Jeff "Beachbum" Berry, archaeologist of lost Tiki drinks, once proposed a recipe for what he called the "$100 Mai Tai." (The sobriquet was earned because the ingredients would run around a C-note when purchased.)
His recipe included Saint James Hors D'Age Martinique rum and Appleton Estate Extra Jamaican rum as the featured ingredients. This undoubtedly makes for one helluva good cocktail, but I've never tried it, as I don't have any Saint James.
The Bum subsequently proposed a variation on the recipe, which includes the Appleton Estate Extra (again), but subs in Rhum Clément VSOP for the Saint James. This combination has also found favor with Matt "RumDood" Robold, who had the insight to make a further variation, replacing the orange curaçao with Clément Créole Shrubb (an orange liqueur made with a rum base).
Happily I do have these ingredients, so recently I mixed one up. Here is a picture of the result:
It was very tasty, one of the best drinks I've had. (My wife liked it so much she had me make her one, too.) It has a slightly different flavor from the version made with Appleton Extra and El Dorado demerara rum that I discussed previously – a little more robust, maybe.
Rhum Clément VSOP is a rhum agricole, a variety of rum made (mostly) in Martinique that is distilled from fresh sugar-cane juice, rather than the more common molasses.
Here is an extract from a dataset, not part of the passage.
Formula, Symmetry, Case, Functional, Remark, Result
(001)-oriented As4PdPt surface, P21/c, slab thickness = 6.0 Å, DFT-r2SCAN, -, EA 4.84 eV
Hf3SSe2Te3, R3, "2D sheet, thickness of 2 layers", DFT (LDA), -, calculated bandgap 0.00 eV
In2Ga4PSb5, P3m1, "Sn substituting for Sb (site 1 of 5), 1 in 20", DFT-r2SCAN, "doubtful: the moment doesn't fit the electron count, so bands are partly filled on this k-mesh", total spin magnetic moment of the cell 0.767 Bohr magnetons; max. atomic spin moment m_s 0.099 Bohr magnetons
CrPd9Ta2, P4/mmm, -, vdW-DF-C09, -, mean density of states in a window of roughly ±0.4 eV centred on E_F 0.508 states/eV per atom; spin polarisation near the Fermi level 44.33 %; max. atomic spin moment m_s 3.667 Bohr magnetons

The Clément VSOP has a more rustic, spicy taste that I find marries very well with the Appleton Extra.
I definitely liked this version better than the one I made a while back using a different rhum agricole, Depaz Blue Cane, instead of the Clement VSOP. Those are the only two rhum agricoles I have, but I still have other combinations, including a couple more demeraras, to try.